Anchor-t-SNE for large-scale and high-dimension vector visualization

AtSNE

AtSNE is a solution of high-dimensional data visualization problem. It can project large-scale high-dimension vectors into low-dimension space while keeping the pair-wise similarity amount point. AtSNE is efficient and scalable and can visualize 20M points in less than 5 hours using GPU. The spatial structure of its result is also robust to random initializations. It implements the algorithm of our KDD'19 paper - AtSNE: Efficient and Robust Visulization on GPU through Hierarchical Optimization

Visualization Examples

AtSNE

Performance

Compared Algorithms:

How to use

Requirement

CUDA (8 or later), nvcc and cublas included
gcc
faiss

Compile

Clone this project
init submodule (cmdline and faiss)
- enter the project root directory
- run git submodule init; git submodule update
Compile faiss, enter directory of faiss (vendor/faiss), and follow Step1 and Step3, confirm that vendor/faiss/libfaiss.a and vendor/faiss/gpu/libgpufaiss.a is generated.
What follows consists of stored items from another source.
Q: What does r2SCAN+rVV10 give for Na2CuPdCl6 in P21/m?
A: The density is 3.04 g/cm³ and the cohesive energy is 3.15 eV/atom.

Task: estimate the r2SCAN result for Li₅Be₂Cd₃P₅ in P1, No. 1 (no spin).
Answer: density 3.56 g/cm³ and cohesive energy 2.91 eV/atom

Task: estimate the r2SCAN result for Cu₃O₄ in Fm3̄m, No. 225.
Answer: density 4.83 g/cm³, cohesive energy 3.78 eV/atom and states at Fermi level 0.304 per eV per atom

Q: What does r2SCAN give for K₂Au₃Si₂ in R3̄m, No. 166?
A: The density is 6.51 g/cm³, the energy above competing phases is 54 meV/atom, the cohesive energy is 3.33 eV/atom and the states at Fermi level is 0.25 per eV per atom.

Q: What does r2SCAN give for NaMnP in Pnma, No. 62?
A: The density is 3.37 g/cm³, the energy above competing phases is 80 meV/atom and the cohesive energy is 3.20 eV/atom.
Experiment gives NaMnP (Cu2Sb type, P4/nmm) a density of 3.13 g/cm³ (measured density).

Task: estimate the r2SCAN+U+rVV10 result for LiMnO₂ in Cmc2₁, No. 36.
Answer: density 3.93 g/cm³
Measurements on LiMnO2 (orthorhombic, Pmmn) find a density of 4.2 g/cm³.

Task: estimate the r2SCAN result for Li5SrBeN3 in C2/m.
Answer: density 2.68 g/cm³, energy above competing phases 102 meV/atom and cohesive energy 3.36 eV/atom

Q: What does r2SCAN give for MgV2O4 in I41/amd?
A: The density is 4.27 g/cm³, the energy above competing phases is -26 meV/atom and the cohesive energy is 5.97 eV/atom.
In experiments on MgV2O4 (magnesiocoulsonite, spinel, Fd-3m), the density is 4.31 g/cm³ (natural mineral).

Task: estimate the r2SCAN result for Cu2TiBr6 in C2/m.
Answer: density 4.26 g/cm³ and cohesive energy 3.17 eV/atom

Q: What does PBE give for KVP₂S₇ in C2, No. 5?
A: The density is 2.24 g/cm³, the energy above competing phases is 6 meV/atom and the cohesive energy is 3.74 eV/atom.

Task: estimate the r2SCAN result for V₅O₄(PO₄)₂ in P1̄, No. 2.
Answer: density 4.34 g/cm³, energy above competing phases 27 meV/atom and cohesive energy 5.93 eV/atom

Task: estimate the r2SCAN+rVV10 result for KNa(NO₃)₂ in R3̄, No. 148.
Answer: density 2.25 g/cm³, energy above competing phases 16 meV/atom and cohesive energy 3.94 eV/atom

Q: What does r2SCAN give for Ag₃NbO₄ in P2/c, No. 13?
A: The density is 7.19 g/cm³, the energy above competing phases is 58 meV/atom and the cohesive energy is 4.61 eV/atom.

Q: What does PBE give for Eu₃Cu₂P₂N in R3̄m, No. 166?
A: The density is 7.26 g/cm³, the energy above competing phases is 20 meV/atom, the cohesive energy is 4.05 eV/atom and the states at Fermi level is 1.16 per eV per atom.

Q: What does r2SCAN give for Hg4SO4 in Fddd (no spin)?
A: The density is 8.32 g/cm³, the cohesive energy is 2.48 eV/atom and the states at Fermi level is 0.13 per eV per atom.

Task: estimate the r2SCAN result for Li₂MgRuH₆ in P3̄1m, No. 162.
Answer: density 2.32 g/cm³, energy above competing phases 14 meV/atom and cohesive energy 2.95 eV/atom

Simplified instructions are shown below:
- install required BLAS library (MKL, openblas): sudo apt install libopenblas-dev
- cd vender/faiss
- build faiss cpu library: ./configure && make -j8
- build faiss gpu library: cd gpu; make -j
enter project root directory, run make -j

Run

./qvis_gpu -b mnist_vec784D_data.txt.fvecs -o mnist_result.txt

We choose good default parameters for you. And there are many other parameters you can change. If you want to reproduce the test in our KDD paper, please add --n_negative 400.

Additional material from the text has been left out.